I learned the quart/gallon thing the hard way, at eight years old.......dad sent me to the store to buy "two quarts" of milk. So I bought two 32oz quart cartons. Which apparently cost a small fortune. After his heart attack, dad sat me down for a long torturous lesson about pints, quarts, gallons, ounces, etc, etc.
view ohjodi's profile
Similarly, I had an epiphany when I learned/figured out that 1/4 cup is 4 TBS, thus 1 cup is 16 TBS.
This info is useful when scaling down a recipe and you end up with amounts like 3/8 cup, which is more difficult to measure than say, its equivalent, 1/4 c 2 TBS.
view Slow Lorus's profile
pich, actually the imperial system works better for cooking, the metric system is for distances. Recipes work better with well rounded imperial measurements, especially baking. Usually you start with a cup of flour as opposed to 1/5th liter, 1 tsp of an ingredient is 4.93 milliters. Thats why both systems stick around. and to make it more confusing a UK and a US Tablespoon are different, as are pints, cups, gallons, etc.
view funstraw's profile
Ok, I know this is an old post, but if anyone else checks it out, 2 things...

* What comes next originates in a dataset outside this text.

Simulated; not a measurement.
{"formula": "Rb2TiSi6O15", "space_group": "Cc", "property": "electric field gradients and quadrupole couplings", "method": {"name": "r²SCAN", "program": "dft", "known_error": "In our tests on 74 crystals, 83 quadrupole couplings of various elements lay typically 10% from the measured ones, and within 25% four times in five, though small ones can be far off."}, "notes": ["The gradients are for atoms at rest. Vzz is the tensor's principal value of largest size. A coupling is the size of eQVzz/h, for the isotope's tabulated quadrupole moment Q (Stone, IAEA, INDC(NDS)-0833, 2021). A site's number counts its element's sites in the structure's order.", "The remaining notes are on the crystal's structure and ground state.", "In a wide-gap oxide of Ti, V, Nb, Ta, Mo or W, the gap in r²SCAN is typically 0 to 15% below the measured edge of absorption, by our tests."], "values": {"sites": {"Rb1": {"Vzz_1e21_V_per_m2": -5.62, "asymmetry": 0.7, "isotope": "87Rb", "quadrupole_coupling_size_MHz": 18.1, "highest_NQR_line_MHz": 9.79}, "Rb2": {"Vzz_1e21_V_per_m2": -5.49, "asymmetry": 0.56, "isotope": "87Rb", "quadrupole_coupling_size_MHz": 17.7, "highest_NQR_line_MHz": 9.32}, "Ti": {"Vzz_1e21_V_per_m2": 0.77, "asymmetry": 0.34, "Vzz_axis": "at 73° to its shortest bond (to O)", "isotope": "49Ti", "quadrupole_coupling_size_MHz": 4.58, "highest_NQR_line_MHz": 0.97}, "Si1": {"Vzz_1e21_V_per_m2": -1.9, "asymmetry": 0.28}, "Si2": {"Vzz_1e21_V_per_m2": -2.75, "asymmetry": 0.25}, "Si3": {"Vzz_1e21_V_per_m2": -2.86, "asymmetry": 0.15}, "Si4": {"Vzz_1e21_V_per_m2": -2.28, "asymmetry": 0.33}, "Si5": {"Vzz_1e21_V_per_m2": -2.67, "asymmetry": 0.44}, "Si6": {"Vzz_1e21_V_per_m2": -2.51, "asymmetry": 0.39}, "O1": {"Vzz_1e21_V_per_m2": 9.41, "asymmetry": 0.04, "isotope": "17O", "quadrupole_coupling_size_MHz": 5.83, "highest_NQR_line_MHz": 1.75}, "O2": {"Vzz_1e21_V_per_m2": 7.92, "asymmetry": 0.36, "isotope": "17O", "quadrupole_coupling_size_MHz": 4.9, "highest_NQR_line_MHz": 1.43}, "O3": {"Vzz_1e21_V_per_m2": 7.22, "asymmetry": 0.52, "isotope": "17O", "quadrupole_coupling_size_MHz": 4.47, "highest_NQR_line_MHz": 1.28}, "O4": {"Vzz_1e21_V_per_m2": 5.06, "asymmetry": 0.29, "isotope": "17O", "quadrupole_coupling_size_MHz": 3.13, "highest_NQR_line_MHz": 0.925}, "O5": {"Vzz_1e21_V_per_m2": 8.54, "asymmetry": 0.36, "isotope": "17O", "quadrupole_coupling_size_MHz": 5.29, "highest_NQR_line_MHz": 1.55}, "O6": {"Vzz_1e21_V_per_m2": 5.21, "asymmetry": 0.45, "isotope": "17O", "quadrupole_coupling_size_MHz": 3.23, "highest_NQR_line_MHz": 0.934}, "O7": {"Vzz_1e21_V_per_m2": 8.42, "asymmetry": 0.35, "isotope": "17O", "quadrupole_coupling_size_MHz": 5.21, "highest_NQR_line_MHz": 1.53}, "O8": {"Vzz_1e21_V_per_m2": 5.27, "asymmetry": 0.21, "isotope": "17O", "quadrupole_coupling_size_MHz": 3.26, "highest_NQR_line_MHz": 0.971}, "O9": {"Vzz_1e21_V_per_m2": 8.99, "asymmetry": 0.18, "isotope": "17O", "quadrupole_coupling_size_MHz": 5.56, "highest_NQR_line_MHz": 1.66}, "O10": {"Vzz_1e21_V_per_m2": 9.16, "asymmetry": 0.19, "isotope": "17O", "quadrupole_coupling_size_MHz": 5.67, "highest_NQR_line_MHz": 1.69}, "O11": {"Vzz_1e21_V_per_m2": 5.35, "asymmetry": 0.37, "isotope": "17O", "quadrupole_coupling_size_MHz": 3.31, "highest_NQR_line_MHz": 0.968}, "O12": {"Vzz_1e21_V_per_m2": 5.7, "asymmetry": 0.14, "isotope": "17O", "quadrupole_coupling_size_MHz": 3.53, "highest_NQR_line_MHz": 1.05}, "O13": {"Vzz_1e21_V_per_m2": 7.32, "asymmetry": 0.67, "isotope": "17O", "quadrupole_coupling_size_MHz": 4.53, "highest_NQR_line_MHz": 1.27}, "O14": {"Vzz_1e21_V_per_m2": 5.17, "asymmetry": 0.32, "isotope": "17O", "quadrupole_coupling_size_MHz": 3.2, "highest_NQR_line_MHz": 0.942}, "O15": {"Vzz_1e21_V_per_m2": 8.56, "asymmetry": 0.23, "isotope": "17O", "quadrupole_coupling_size_MHz": 5.3, "highest_NQR_line_MHz": 1.57}}}, "structure": {"cell": {"a": 12.765, "b": 7.346, "c": 15.123, "beta": 105.09}, "sites": [["Rb", "4a", 0, 0.1237, 0], ["Rb", "4a", 0.0167, 0.3682, 0.3319], ["Ti", "4a", 0.283, 0.2601, 0.9274], ["Si", "4a", 0.0578, 0.1787, 0.7673], ["Si", "4a", 0.2222, 0.4315, 0.5615], ["Si", "4a", 0.2359, 0.0743, 0.2778], ["Si", "4a", 0.2871, 0.0278, 0.5906], ["Si", "4a", 0.3242, 0.4488, 0.2665], ["Si", "4a", 0.4962, 0.1022, 0.0775], ["O", "4a", 0.0443, 0.3012, 0.6762], ["O", "4a", 0.0971, 0.4997, 0.5501], ["O", "4a", 0.1057, 0.0214, 0.2498], ["O", "4a", 0.1343, 0.2765, 0.8545], ["O", "4a", 0.2164, 0.2096, 0.556], ["O", "4a", 0.2374, 0.1405, 0.027], ["O", "4a", 0.2364, 0.2968, 0.2808], ["O", "4a", 0.2694, 0.4937, 0.9811], ["O", "4a", 0.2897, 0.0074, 0.1972], ["O", "4a", 0.2975, 0.4886, 0.6608], ["O", "4a", 0.2981, 0.02, 0.8716], ["O", "4a", 0.3355, 0.3819, 0.8336], ["O", "4a", 0.4148, 0.0625, 0.5914], ["O", "4a", 0.4369, 0.2398, 0.9991], ["O", "4a", 0.441, 0.3445, 0.2892]], "relaxed_in": "r²SCAN", "starting_structure": "a measured one from the Crystallography Open Database"}, "ground_state": {"method": "r²SCAN", "program": "dft", "energy_above_hull_meV_per_atom": 0, "magnetic_order": "none"}, "run_times": {"this_property": ["r²SCAN single point with electric field gradients (48 atoms, 64 k-points): 29 s on 16 vCPUs (AMD EPYC)."]}}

Ohjodi, I'm confused - 32oz is a quart, right? 8oz per cup, 4 cups per quart, 8x4=32. 2 quarts = 2 32oz cartons. Or did I miss something?
Also, the tablespoon gets even more confusing - in NZ, it's 3 (5ml) teaspoons to a tablespoon (15ml), whereas in Oz, it's 20ml (4 teaspoons). I have sets of both and recipe books from both countries (as well as the US and UK), so I do a lot of double-checking!